▶ [About this exercise]
Please filter the data below down to the lines holding the string "plane".

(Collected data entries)
★ ★ ★ ★

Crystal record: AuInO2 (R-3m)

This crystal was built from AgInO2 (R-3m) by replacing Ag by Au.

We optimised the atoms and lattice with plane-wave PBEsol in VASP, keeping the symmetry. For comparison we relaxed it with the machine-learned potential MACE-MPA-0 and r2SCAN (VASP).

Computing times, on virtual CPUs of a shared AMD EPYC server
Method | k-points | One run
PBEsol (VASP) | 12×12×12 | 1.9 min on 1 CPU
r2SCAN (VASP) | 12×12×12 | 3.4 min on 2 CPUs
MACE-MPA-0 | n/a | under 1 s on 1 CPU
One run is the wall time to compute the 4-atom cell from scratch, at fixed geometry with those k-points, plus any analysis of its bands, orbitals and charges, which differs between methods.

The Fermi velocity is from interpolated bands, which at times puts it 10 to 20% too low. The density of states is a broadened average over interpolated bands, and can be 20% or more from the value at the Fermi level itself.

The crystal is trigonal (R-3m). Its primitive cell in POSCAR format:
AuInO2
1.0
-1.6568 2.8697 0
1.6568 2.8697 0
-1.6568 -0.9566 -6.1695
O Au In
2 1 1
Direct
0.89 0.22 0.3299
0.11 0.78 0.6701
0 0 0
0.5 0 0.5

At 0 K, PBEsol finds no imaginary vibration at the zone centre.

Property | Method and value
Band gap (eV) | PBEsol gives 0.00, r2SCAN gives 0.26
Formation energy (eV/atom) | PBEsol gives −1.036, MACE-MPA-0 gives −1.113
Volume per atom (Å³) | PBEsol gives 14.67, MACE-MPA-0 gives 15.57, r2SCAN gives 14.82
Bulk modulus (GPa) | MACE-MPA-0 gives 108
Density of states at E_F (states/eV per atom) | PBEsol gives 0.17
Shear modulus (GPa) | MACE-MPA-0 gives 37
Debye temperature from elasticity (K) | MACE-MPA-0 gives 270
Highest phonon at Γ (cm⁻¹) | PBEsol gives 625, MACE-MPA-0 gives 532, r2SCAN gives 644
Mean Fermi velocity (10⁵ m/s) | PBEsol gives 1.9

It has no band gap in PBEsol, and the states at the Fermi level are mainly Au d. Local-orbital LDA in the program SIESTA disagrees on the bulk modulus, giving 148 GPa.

★ ★ ★ ★

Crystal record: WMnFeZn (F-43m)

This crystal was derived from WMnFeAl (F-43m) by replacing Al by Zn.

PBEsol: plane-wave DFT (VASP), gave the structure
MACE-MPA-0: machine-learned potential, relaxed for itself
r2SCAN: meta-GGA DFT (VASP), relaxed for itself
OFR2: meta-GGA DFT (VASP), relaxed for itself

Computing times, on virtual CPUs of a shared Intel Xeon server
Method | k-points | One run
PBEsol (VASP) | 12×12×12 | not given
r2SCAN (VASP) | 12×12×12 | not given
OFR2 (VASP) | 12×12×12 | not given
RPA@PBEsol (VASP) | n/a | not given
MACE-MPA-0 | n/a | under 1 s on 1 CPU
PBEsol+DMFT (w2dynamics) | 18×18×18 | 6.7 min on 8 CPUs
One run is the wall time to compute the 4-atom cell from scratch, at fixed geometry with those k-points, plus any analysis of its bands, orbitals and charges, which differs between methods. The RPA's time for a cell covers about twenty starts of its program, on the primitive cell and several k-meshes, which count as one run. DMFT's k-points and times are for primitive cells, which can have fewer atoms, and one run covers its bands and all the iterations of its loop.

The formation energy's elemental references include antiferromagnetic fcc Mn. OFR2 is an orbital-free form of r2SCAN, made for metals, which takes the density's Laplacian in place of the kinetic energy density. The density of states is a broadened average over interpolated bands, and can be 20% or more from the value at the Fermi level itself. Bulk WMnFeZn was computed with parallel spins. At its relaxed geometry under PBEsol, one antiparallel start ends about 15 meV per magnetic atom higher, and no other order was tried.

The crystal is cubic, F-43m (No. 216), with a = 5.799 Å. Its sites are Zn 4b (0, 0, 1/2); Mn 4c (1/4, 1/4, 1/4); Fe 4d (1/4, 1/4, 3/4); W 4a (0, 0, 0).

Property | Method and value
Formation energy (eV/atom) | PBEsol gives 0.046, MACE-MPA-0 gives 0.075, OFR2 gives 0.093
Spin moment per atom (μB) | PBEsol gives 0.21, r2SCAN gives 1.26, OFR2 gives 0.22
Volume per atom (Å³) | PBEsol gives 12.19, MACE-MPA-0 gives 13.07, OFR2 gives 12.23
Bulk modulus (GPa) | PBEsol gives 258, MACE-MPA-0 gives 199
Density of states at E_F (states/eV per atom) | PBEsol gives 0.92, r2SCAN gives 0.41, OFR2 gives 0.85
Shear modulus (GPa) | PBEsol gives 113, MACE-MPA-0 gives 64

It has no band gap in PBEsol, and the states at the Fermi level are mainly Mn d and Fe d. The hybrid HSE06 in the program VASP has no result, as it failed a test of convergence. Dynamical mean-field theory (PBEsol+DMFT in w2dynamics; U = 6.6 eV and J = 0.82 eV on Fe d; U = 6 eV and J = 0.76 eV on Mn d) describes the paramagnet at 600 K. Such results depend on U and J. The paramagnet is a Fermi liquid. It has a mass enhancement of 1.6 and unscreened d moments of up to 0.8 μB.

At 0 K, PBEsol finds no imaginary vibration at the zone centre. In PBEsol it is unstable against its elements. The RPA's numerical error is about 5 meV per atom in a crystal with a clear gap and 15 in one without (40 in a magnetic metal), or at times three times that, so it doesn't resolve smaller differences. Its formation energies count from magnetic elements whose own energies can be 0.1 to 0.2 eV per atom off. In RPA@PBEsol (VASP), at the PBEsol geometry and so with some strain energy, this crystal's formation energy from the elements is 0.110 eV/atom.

★ ★ ★ ★

▶ [Result below]
We optimised the atoms and lattice with plane-wave PBEsol in VASP, keeping the symmetry. For comparison we relaxed it with the machine-learned potential MACE-MPA-0 and r2SCAN (VASP).
PBEsol: plane-wave DFT (VASP), gave the structure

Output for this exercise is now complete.